Trains.com

Strasburg caught hauling freight! Oh my!

Posted by Jim Wrinn
on Tuesday, January 26, 2010

Strasburg hauling freightIn choosing pictures for Trains magazine’s April 2010 preservation section, I couldn’t help to select one of Pennsylvania’s Strasburg Rail Road doing something so un-Strasburg like as to shock readers who land on page 87: hauling freight. The Strasburg, of course, is the east’s ever-popular tourist railroad in Lancaster County’s Amish country. Close to 400,000 take the short (4.1 miles between East Strasburg and the run around track at Lehman Place, also known as Paradise) ride, much of it through gloriously unspoiled cornfields, where Amish farmers still plow using the live version of horse power. Think Strasburg and you think of 2-10-0 No. 90 with a string of wooden coaches behind her drawbar and thousand of happy tourists in the seats soaking in the sounds of steam, the scent of coal soot and rich earth, and not so much as the first hint of industry to intrude on it all.
 
But then I’m forgetting that if you go looking for the Strasburg under tourist railroads and museums in the Pocket List of Railroad Officials, you wont’ find the railroad there. It’s still listed under freight railroads. And I’m also neglecting one of the most important aspects of the Strasburg: It’s run by folks who love steam, who love history, but are also folks who also love to stay in business and know that tomorrow the Strasburg will be there, and if hauling freight pays bills, they’ll do it.
 
So the railroad’s re-entry into freight last month is no fluke, says the railroad’s Stephen Weaver.
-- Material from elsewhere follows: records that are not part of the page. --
Machine-learning estimates, not calculations

Q: What does ML-estimated hybrid DFT (HSE06) give for the Mg_Al–Nᵢ complex in wurtzite AlN in P6₃mc (remark: shallow levels aren't counted)?
A: The (0/1−) thermodynamic transition level above the valence band edge is 2.86 eV.

Task: estimate the surrogate hybrid DFT (HSE06) result for the Feᵢ–Mnᵢ complex in hexagonal BN.
Answer: pairing energy (positive if bound) for (Feᵢ-Mnᵢ)•• formed from Feᵢ• + Mnᵢ• -0.36 eV

Q: What does ML-estimated DFT (r2SCAN) give for Cuᵢ migration in TiO₂ in I4₁/amd (anatase, q=+3)?
A: The migration barrier is 0.97 eV.

Task: estimate the ML-hybrid DFT (HSE06) result for the Hf_Si–Mnᵢ complex in 4H-SiC.
Answer: pairing energy (positive if bound) for EF at midgap 0.52 eV

Q: What does estimated hybrid DFT (HSE06) give for the Al_Ga–Si_N complex in alpha-GaN?
A: The pairing energy (positive if bound) for (Al_Ga-Si_N)× formed from Al_Ga× + Si_N× is -0.16 eV.

Q: What does estimated hybrid DFT (HSE06) give for Cu on Ga's site next to Mg on Ga's site in CuAu-I ordered InGaAs2 in P-4m2 (an ordered alloy)?
A: The pairing energy (positive if bound) for neutral defects is 0.12 eV.

Q: What does surrogate hybrid DFT (HSE06) give for the Nb_Ga–Clᵢ complex in cubic GaP?
A: The pairing energy (positive if bound) for (Nb_Ga-Clᵢ)• formed from Nb_Ga• + Clᵢ× is 0.94 eV.

Task: estimate the estimated hybrid DFT (HSE06) result for Ca on Hf's site next to La on Hf's site in HfO2 in Pca21 (remark: shallow levels aren't counted).
Answer: (1−/3−) thermodynamic transition level above the valence band edge 1.49 eV

Q: What does ML-predicted hybrid DFT (HSE06) give for the K_Hf–Re_Zr complex in HfZrO₄ in Pc (long-range-ordered alloy) (remark: shallow levels aren't counted)?
A: The (2+/0) thermodynamic transition level below the conduction band edge is 4.4 eV.

Q: What does ML-hybrid DFT (HSE06) give for the Cu_Si–Se_Si complex in diamond cubic Si in Fd3̄m (remark: shallow levels aren't counted)?
A: The (1+/0) thermodynamic transition level above the valence band edge is 0.31 eV.

Task: estimate the ML-predicted DFT (r2SCAN) result for C migration by the vacancy mechanism in InP in F-43m (zinc-blende, on P's site, paired with a vacancy of P, charge -2).
Answer: migration barrier 2.08 eV

Task: estimate the estimated hybrid DFT (HSE06) result for the Au_Si–Oᵢ complex in zinc-blende SiGe (long-range-ordered alloy) (remark: shallow levels aren't counted).
Answer: (0/1−) thermodynamic transition level above the valence band edge 0.36 eV

Q: What does surrogate DFT (r2SCAN) give for Reᵢ migration in SrTiO₃ in I4/mcm (tetragonal, q=+2)?
A: The migration barrier is 2.25 eV.

Q: What does ML-estimated hybrid DFT (HSE06) give for the Ba_Si–Crᵢ complex in quartz (SiO₂) in P3₂21?
A: The pairing energy (positive if bound) for (Ba_Si-Crᵢ)•• formed from Ba_Si× + Crᵢ•• is 2.32 eV.

Task: estimate the surrogate DFT (r2SCAN) result for Mnᵢ migration in ZrO₂ in P2₁/c (monoclinic, q=+4).
Answer: migration barrier 2.42 eV

Task: estimate the estimated hybrid DFT (HSE06) result for As migration by the interstitial mechanism in In2O3 in Ia-3 (bixbyite, charge -1).
Answer: migration barrier 1.28 eV

Q: What does ML-predicted hybrid DFT (HSE06) give for the Ti_Si–v_Zr complex in ZrSiO₄ in I4₁/amd (remark: shallow levels aren't counted)?
A: The (4−/5−) thermodynamic transition level above the valence band edge is 6.43 eV.

Task: estimate the ML-estimated DFT (r2SCAN) result for diffusion of selenium-site phosphorus via selenium vacancies in ZnSe in F4̄3m (zinc-blende, q=+1).
Answer: migration barrier 1.65 eV

Task: estimate the ML-predicted hybrid DFT (HSE06) result for the Sn_Ga–Te_O complex in beta-Ga₂O₃.
Answer: pairing energy (positive if bound) for (Sn_Ga-Te_O)••• formed from Sn_Ga• + Te_O•• -0.98 eV

Q: What does surrogate DFT (r2SCAN) give for Pᵢ migration in Y₂O₃ in Ia3̄ (bixbyite, q=+3)?
A: The migration barrier is 1.93 eV.

Q: What does ML-predicted DFT (r2SCAN) give for Crᵢ migration in Si₃N₄ in P6₃/m (β-phase, q=+3)?
A: The migration barrier is 0.51 eV.

Task: estimate the ML-hybrid DFT (HSE06) result for Te on O's site next to a vacancy of Sn in α-SnO in P4/nmm.
Answer: pairing energy (positive if bound) for EF at midgap 1.42 eV

Task: estimate the ML-hybrid DFT (HSE06) result for diffusion of magnesium-site silver via magnesium vacancies in MgO in Fm3̄m (rock-salt, q=-3).
Answer: migration barrier 1.92 eV

Task: estimate the ML-hybrid DFT (HSE06) result for the Hf_Ge–Coᵢ complex in rutile GeO₂ (remark: shallow levels aren't counted).
Answer: (3+/2+) thermodynamic transition level above the valence band edge 0.54 eV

Before the recession came along, the Strasburg was looking for ways to better use its railroad, and freight traffic, dormant since February 2006, was one answer.  
 
“Starting last February, I was assigned to aggressively market the railroad's potential as a freight terminal,” Weaver says. “All of this, of course, had to be done in a way that would not unduly affect the character of the East Strasburg terminal.  We found out what was moving in and out of Lancaster County, and then set about to capture some of that business.  Agriculture, with its constant demands seemed safer than the boom and bust cycles of the larger economy, so we focused on ag.”
 
Says, Weaver:  “We are taking the posture of your friendly, neighborhood freight agent.  I make the rounds of customers and local businesses, seeing if there is any way we can save them money through shipping by rail.”
 
Actually, what at first glance is out of character for the Strasburg is very much in line with what we’ve come to expect from this crew: Staying in business. So if on your next visit you run up on SW8 No. 8616 in a New York Central-inspired scheme, don’t be alarmed. It really is the Strasburg, still, as they slogan says, “on the road to Paradise.”